We recommend support of the development of example task-analyses and information-needs analyses for PI homepages. A basic element proposed in this report is to encourage all PIs to develop appropriately designed and linked homepages. However, currently we do not have an explicit understanding of the characteristic tasks and needs of the users of WWW homepages: What are people trying to do, how are the trying to do it? What are the problems? How do these tasks, needs, and problems vary as a function of the type of user (a computer scientist, an NSF Program Manager, a newspaper reporter)? Of course, such analyses are coupled to the state-of-the-art: the use of and requirements for WWW information will have to be tracked dynamically as innovations in WWW technology and practices are introduced.
The most pertinent task-analyses and information-needs analyses will, of course, be empirically grounded. Today, many appeals to "use" of the Web refer merely to large access logs. It is important to know that Web pages are accessed, of course, but they can be accessed for many different reasons - including misleading links and navigational errors. We need to promote a detailed understanding of what people are doing with the Web, how they are using it, and what their real needs and problems are.
For NSF's immediate concerns, some subset of PI homepages should be instrumented to create a database of usage for subsequent analysis and modelling. This, in turn, raises many research questions regarding methods and instrumentation for remote evaluation, and policy issues regarding informed consent. An important example of remote evaluation methodology is Georgia Tech's Graphic's Visualization & Usability Center's extensive research with surveys
<URL:http://www.cc.gatech.edu/gvu/user_surveys/User_Survey_Home.html>. Another example is Virginia Tech's adaptation of the critical incident method <URL:http://hci.ise.vt.edu/cgi-bin/wwwproj/story>.
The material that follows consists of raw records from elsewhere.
DFT results

At the PBE+U level, Ba2CoGa3O8 (P21) shows an average volume per atom of 16.3 Å3/atom.
According to PET-OMat-S (machine-learned potential), Fe6Ge4Li (R-3m) has an average volume per atom of 12.9 Å3/atom. Experimentally, it has a volume of 13.13 Å³/atom (diffraction).
According to r2SCAN, TiW2CN2 (P3m1) (at 2 GPa) has a density of states within about 0.4 eV of the Fermi energy of 0.474 states/eV per atom.
According to r2SCAN, HfN4Nb2V (P2/m) ((100) in-plane biaxial strain of +1.6%, no out-of-plane cell relaxation) has a calculated E_g of 0.00 eV.
According to revTPSS, Co2RhRu (P3m1) has a net magnetization of 0.81 Bohr magnetons per atom.
According to rigid-ion Morse (force field), O4SiSn (Cmmm) (+1% isotropic strain within the (001) plane) has an average volume per atom of 10.2 Å3/atom.
According to PBEsol, InN4Sc3 (C2/m) (+2% isotropic strain within the (001) plane) has an energy relative to the unstrained structure of 11.03 meV per atom and a mean in-plane normal stress in the tension-positive convention of 7.402 GPa.
At the EAM (force field) level, L10 PdPt (-0.5% isotropic strain within the (001) plane) shows an average volume per atom of 14.7 Å3/atom.
At the PET-OMat-S (machine-learned potential) level, IrCo2NiCu4 (P4/mmm) shows a bulk modulus B_0 of 180 GPa.
According to PET-OMat-S (machine-learned potential), Mo2O6RbY (P4/mmm) (remark: without LO-TO splitting) has a highest-frequency Γ mode without LO–TO splitting of 730 1/cm.
According to EAM (force field), AuFe3 (Pm-3m) has an average volume per atom of 12.9 Å3/atom.
According to LDA (VWN), Al4RhRu3 (P4/mmm) (P4/mmm ordering, 33% unlike pairs) (remark: doubtful) has a density of states within about 0.4 eV of the Fermi energy of 0.610 states/eV per atom.
According to PET-OMat-S (machine-learned potential), Cd3Hg3S5Se (Cm) has a bulk modulus B_0 of 50 GPa.
At the PBE+D3(BJ) level, BeBrF (Ima2) (remark: without LO-TO splitting) shows a highest-frequency Γ mode without LO–TO splitting of 925 1/cm.
According to rVV10, GePt4Si (P-6m2) has a density of states within about 0.2 eV of the Fermi energy of 0.448 states/eV per atom.
At the PBE level, C2SiTi (P3m1) (remark: doubtful) shows a m_e* of 0.30 m₀.
At the PBEsol level, CdMg3Se6Zn2 (P31m) shows an orientationally averaged effective hole mass (harmonic average) of 0.328 m₀, a G_H of 17.57 GPa, a Young's modulus E in the Hill approximation of 47.49 GPa, a stiffness matrix element C11 of 78.94 GPa and a stiffness matrix element C12 of 44.09 GPa.
According to PW91, CHfNTa (P4/mmm) has a formation energy per atom of -1.17 eV atom⁻¹.
At the PBEsol level, CsI6PtRb (F-43m) shows a VRH Poisson's ratio of 0.284, a longitudinal wave velocity of the polycrystalline aggregate of 1.894 km/s, a transverse sound velocity v_t of the polycrystalline aggregate of 1.040 km/s and a θ_D from elastic constants of 101.6 K.
According to MACE-MPA-0 (machine-learned potential), Ge3Ru2 (I4/mmm) has an average volume per atom of 14.6 Å3/atom. In experiments on Ge3Ru2 (Pbcn), the volume is 14.68 Å³/atom (diffraction).
At the PBE level, HfZrO4 (HZO) (Pc) (at p = 2.5 GPa) shows an average volume per atom of 11.6 Å3/atom.
At the PBEsol level, HfO8Ti3 (I-42m) shows a calculated E_g of 2.49 eV.
At the PBEsol level, K2MgPtF6 (I4/mmm) (at 5 GPa) shows a calculated minimum vertical band gap of 1.796 eV.
According to PBEsol, WO2 (tungsten dioxide) (P21/c) has a formation energy per atom of -1.72 eV atom⁻¹. In the lab, WO2 (P21/c) shows a formation enthalpy of -589.5 kJ/mol, or -2.037 eV/atom (monoclinic, 298 K).
According to GFN1-xTB (tight binding), GeSi (P21/m) has an orientationally averaged effective hole mass (harmonic average) of 0.172 m₀.
According to PBE, AgBiO12V4 (P-1) (+3% [010] uniaxial strain, lateral dimensions fixed) has a mean nearest-neighbour distance of 1.800 Å, a minimum first-shell coordination distance d_min of V of 1.631 Å and a first-shell V bond distance (max.) of 2.012 Å.
According to r2SCAN, Ga3NAs2 (I-4m2) has an average volume per atom of 18.4 Å3/atom.
At the r2SCAN level, CuNb3 (Pm-3m) shows a formation energy per atom of 0.15 eV atom⁻¹.
At the r2SCAN level, cubic barium titanate (+3.6% [001]/[110] shear strain) shows a m_e* of 0.64 m₀. Experiment gives BaTiO3 (P4mm) an electron mass of 6.5 m_e (n-type).
At the PBE level, C5Nb2Si3 (P3m1) (cell parameters taken from Ti2Si3C5) shows a mean nearest-neighbour distance of 1.931 Å and a mean bond length between the Nb site and its 4 nearest neighbours of 2.046 Å.
At the r2SCAN level, CoMn3 (P4/mmm) (remark: doubtful: it includes the strain energy of another functional's geometry) shows a formation energy per atom of 0.23 eV atom⁻¹.
According to MACE-MPA-0 (machine-learned potential), BaCaHfO6Ti (I-4) has an average volume per atom of 13.2 Å3/atom.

The result of this effort should be an explicit set of Web page requirements. These requirements should be exemplified in prototype page designs: this will ensure that the requirements are operational and facilitate their application in the short-term, and will allow the requirements themselves to be directly evaluated empirically in the longer-term.
Understanding and facilitating new uses of the WWW can be integrated through a focus on highly visible "model farm" projects that would be extensively instrumented, closely documented, and fully accessible to the World-Wide Web community. Such projects would provide an beacon both to the PI community and to the public at large with respect to NSF's efforts at modernizing its information dissemination. They would convey concrete models of the process of managing and utilizing Web information resources. The best candidates would be NSF projects that involve substantial project management, for example, through the collaboration of several institutions or groups -- the six new digital library projects are excellent candidates for this.
In the Introduction, Foley refers to the magnitude of potential change unleased by the Web. It is essential for us to keep reminding ourselves that these changes may in fact be historic - the technologies we use every day become mundane to us very quickly. The institutions of science are clearly transforming themselves, and this transformation may in the end be quite profound. At the same time, because this transformation pertains to communication and collaboration across electronic networks, the tokens and patterns of the change are easily captured and organized. A systematic effort should be undertaken to build a history of the World-Wide Web with respect to its role in the management and conduct of science.